LIGHTING AND TECHNOLOGY

Technology is there but unseen.

Both the main villa and the Guest House have been conceived with a latest-generation home automation system created by BPT, which integrates the most important functions for home control, including internal and external lighting, shutters, video-surveillance system, air conditioning system, door closure system, etc.

This is a complex, centralized system, which manages a big number of controls through a simple graphic interface, to make it easier for the client to control their house, even remotely (just think there are more than one hundred controls only for lighting points, some of which are situated hundreds of metres away from the villa).

The centralised heating/conditioning system is of the VRF type by Mitsubishi Heavy Industries.
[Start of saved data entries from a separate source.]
Predictions of a model fitted to DFT for materials that may not exist (not simulated directly).

monolayer ZrS3 on Al(100) by ML-r²SCAN+rVV10 with HSE06 band edges (remark: this method failed a lab check) => electron barrier 0.11 eV
Ag (111)/1L GeSe contact by ML-r²SCAN+rVV10 with HSE06 band edges (remark: this method failed a lab check) => electron barrier 0.84 eV
NiTe$_2$/1L SnO contact by ML-r²SCAN+rVV10 with HSE06 band edges (remark: this method failed a lab check) => electron barrier 2.08 eV
Sb (0001)/1L GaTe contact by ML-r²SCAN+rVV10 with HSE06 band edges (remark: this method failed a lab check) => electron barrier 0.53 eV
Sb (01$\bar{1}$2)/1L MoTe$_2$ contact by ML-r²SCAN+rVV10 with HSE06 band edges (remark: this method failed a lab check) => electron barrier 0.53 eV
MoSi$_2$ (110)/1L phosphorene contact by ML-r²SCAN+rVV10 with HSE06 band edges (remark: this method failed a lab check) => electron barrier 0.50 eV
Pt (100)/1L phosphorene contact by ML-r²SCAN+rVV10 with HSE06 band edges (remark: this method failed a lab check) => electron barrier 0.28 eV
W (100)/1L Bi$_2$Se$_3$ contact by ML-r²SCAN+rVV10 with HSE06 band edges (remark: this method failed a lab check) => electron barrier -0.48 eV
RhTe$_2$/1L MoSi$_2$N$_4$ contact by ML-r²SCAN+rVV10 with HSE06 band edges (remark: this method failed a lab check) => electron barrier 1.43 eV
monolayer PdS2 on Os(0001) by ML-r²SCAN+rVV10 with HSE06 band edges (remark: this method failed a lab check) => electron barrier 0.80 eV
NbSe$_2$/1L WSSe (S side down) contact by ML-r²SCAN+rVV10 with HSE06 band edges (remark: this method failed a lab check) => electron barrier 1.48 eV
monolayer arsenene on TaN(110) by ML-r²SCAN+rVV10 with HSE06 band edges (remark: this method failed a lab check) => electron barrier 0.92 eV
Os (0001)/1L GaS contact by ML-r²SCAN+rVV10 with HSE06 band edges (remark: this method failed a lab check) => electron barrier 0.78 eV
NiTe$_2$/1L InSe contact by ML-r²SCAN+rVV10 with HSE06 band edges (remark: this method failed a lab check) => electron barrier 0.55 eV
IrTe$_2$/1L Bi$_2$Se$_3$ contact by ML-r²SCAN+rVV10 with HSE06 band edges (remark: this method failed a lab check) => electron barrier -0.40 eV
NbN (100)/1L HfSe$_2$ contact by ML-r²SCAN+rVV10 with HSE06 band edges (remark: this method failed a lab check) => electron barrier 0.15 eV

A fitted model's guesses for possibly hypothetical materials.

IrMg₄RuY₂ (space group C2/m, #12) | ML-r2SCAN | plasma frequency: 3.26 eV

crystal  symmetry  functional  free-carrier plasma frequency [eV]
CaAg₆Si₂ (calcium silver silicide)  P4/mmm  ML-r2SCAN  5.5
CePd2In  Pmma  ML-r2SCAN  3.2
intermetallic Ag₄NbFe₅  P4/mmm  ML-r2SCAN  4.4
Ba3In2Ag2Au2  P1  ML-r2SCAN  2.6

Values estimated by a neural network for possibly hypothetical materials (not calculations).

Compound	Method	Remark	Work of separation [J/m²]
rhombohedral PdCoO2 (01-12) grown on TiSi2 (010) (Cmcm)	ML-r²SCAN+rVV10	this method failed a lab check	2.97
I41/amd Mg2NF(001) on I4/mcm Ta2Si(101)	ML-r²SCAN+rVV10	this method failed a lab check	1.96
Fm-3m MgSe(100) on Pm-3m HoMg(110)	ML-r²SCAN+rVV10	this method failed a lab check	1.32
monoclinic MgWO4 (010) grown on hexagonal GaS (0001)	ML-r²SCAN+rVV10	this method failed a lab check	0.29
orthorhombic FeP2 (101) grown on hexagonal Ru7B3 (10-10)	ML-r²SCAN+rVV10	this method failed a lab check	4.33
P4/mmm TaRu(111) on P-4m2 Si3Ge(112) [diamond structure (110)]	ML-r²SCAN+rVV10	this method failed a lab check	3.99
hexagonal HfB2 (10-11) grown on cubic ZrO2 (110)	ML-r²SCAN+rVV10	this method failed a lab check	1.96
trigonal CaMg2Bi2 (0001) grown on trigonal BaMg2Bi2 (0001)	ML-r²SCAN+rVV10	this method failed a lab check	1.06
cubic YN (100) grown on cubic MgS (100)	ML-r²SCAN+rVV10	this method failed a lab check	0.70
cubic RbF (100) grown on orthorhombic ScAlO3 (100)	ML-r²SCAN+rVV10	this method failed a lab check	0.76
orthorhombic BaTiO3 (010) grown on cubic LuMg (100)	ML-r²SCAN+rVV10	this method failed a lab check	2.66
tetragonal ZnF2 (101) grown on cubic BaMoO3 (100)	ML-r²SCAN+rVV10	this method failed a lab check	1.63
cubic YP (100) grown on rhombohedral Al4C3 (0001)	ML-r²SCAN+rVV10	this method failed a lab check	0.81
rock-salt KF (100) grown on monoclinic Y2SiO5 (10-1)	ML-r²SCAN+rVV10	this method failed a lab check	0.64
cubic FeCo (110) grown on orthorhombic SrCaSn (101), lattice match 3	ML-r²SCAN+rVV10	this method failed a lab check	1.97
orthorhombic Nb3B4 (001) grown on tetragonal TiAl3 (001)	ML-r²SCAN+rVV10	this method failed a lab check	4.12
R-3m PtCoO2(0001) on Pm-3m SrZrO3(110)	ML-r²SCAN+rVV10	this method failed a lab check	2.75
P21/c Ba2TiO4(001) on Fd-3m Si(110), fit 2	ML-r²SCAN+rVV10	this method failed a lab check	1.13
trigonal Ti2O (01-11) grown on tetragonal ZnP2 (001)	ML-r²SCAN+rVV10	this method failed a lab check	1.86
α-BiNbO4 (010) grown on tetragonal AlInP2 (112) [zincblende (110)]	ML-r²SCAN+rVV10	this method failed a lab check	0.78
orthorhombic Ta3N5 (110) grown on cubic GaAs (110)	ML-r²SCAN+rVV10	this method failed a lab check	0.92
cubic TaC (100) grown on monoclinic Co2Al9 (001)	ML-r²SCAN+rVV10	this method failed a lab check	2.30
monoclinic LuNbO4 (010) grown on tetragonal SrMoO4 (101)	ML-r²SCAN+rVV10	this method failed a lab check	0.78
cubic Laves phase PrPt2 (110) grown on β-Mg2Si (110)	ML-r²SCAN+rVV10	this method failed a lab check	2.47
trigonal MgI2 (0001) grown on cubic Ge (100), lattice match 3	ML-r²SCAN+rVV10	this method failed a lab check	0.25
fcc Cu (111) grown on cubic BeSe (110)	ML-r²SCAN+rVV10	this method failed a lab check	0.92
I4/mmm Ca4Sb2O(001) on Pm-3m LaAlO3(110)	ML-r²SCAN+rVV10	this method failed a lab check	0.82
Fm-3m Na2Se(110) on Fm-3m KI(110), fit 3	ML-r²SCAN+rVV10	this method failed a lab check	0.40
hexagonal WSe2 (0001) grown on orthorhombic PdSi (011)	ML-r²SCAN+rVV10	this method failed a lab check	0.53
fcc Pt (100) grown on cubic CdS (110)	ML-r²SCAN+rVV10	this method failed a lab check	2.07
bcc Cr (110) grown on rhombohedral Ba3As2O8 (0001)	ML-r²SCAN+rVV10	this method failed a lab check	0.60
Fm-3m MgO(100) on P3121 Se(10-10)	ML-r²SCAN+rVV10	this method failed a lab check	0.36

# Learned estimates of DFT results for possibly hypothetical materials

When a (101)-oriented surface of tetragonal TaAgN2 [I-42d] is calculated with ML-DFT-r2SCAN, the ionization energy is 5.03 eV.
When the interface of AlAs0.125P0.375Sb0.5 with AlAs, strained to InP (110) is calculated with ML-HSE06+SOC (remark: this method failed a lab check), the electron barrier from the first layer into the second is -0.03 eV.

Properties predicted by machine learning for known or invented materials (not simulated directly).

Task: estimate the ML-r²SCAN result for CaF₉Mg₂Rb₃ (P3̄m1).
Answer: mh* 7.8 m_e

Q: What does ML-r²SCAN give for AgGaMgTe₃ (C222₁)?
A: The electronic contribution to the dielectric constant from r2SCAN is 7.63.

Moreover, considering the heights of the ground floor, a floor heating has been integrated for greater efficiency.

As regards the lighting, several accurate and specific lighting solutions have been developed for each room. In general, we have enriched the spaces on the ground floor and on the first floor with decorative and spectacular, sometimes suspended, lamps. This has been possible thanks to the heights of such spaces. On the contrary, downstairs, where heights are substantially reduced, a more technical and linear lighting has been preferred.

The exploitation of natural light has always been the core of our approach. In this case, however, it has been even more relevant in view of the abundance of windows all along the façade: all the spaces have been organised in such a way as to benefit from light, including both natural light, which penetrates the house extensively during daytime, and technical and decorative light, enabling various combinations depending on how the spaces are used during the various moments of the day.

Technical lighting has been curated in cooperation with Zumtobel, studying a system of visual exclusion through the arrangement of grooves in suspended ceilings, to insert accurate and adjustable lights. The technical lighting system has had a fundamental role above all in the Art gallery, with masks specifically designed to emphasize the beauty of artworks.

Moreover, it has been relevant the choice to use Barrisol in various rooms of the house due to its neutral and uniform lighting. It has been used in bathrooms, which are the only rooms in the house reached by little daylight.

The use of Barrisol has also been very important in the Art Gallery to prepare an environment as neutral as possible, capable of better adapting to the various types of display. The external colonnade leading to the Gallery has been illuminated with a Barrisol ceiling too, to give a sense of continuity between interior and exterior.”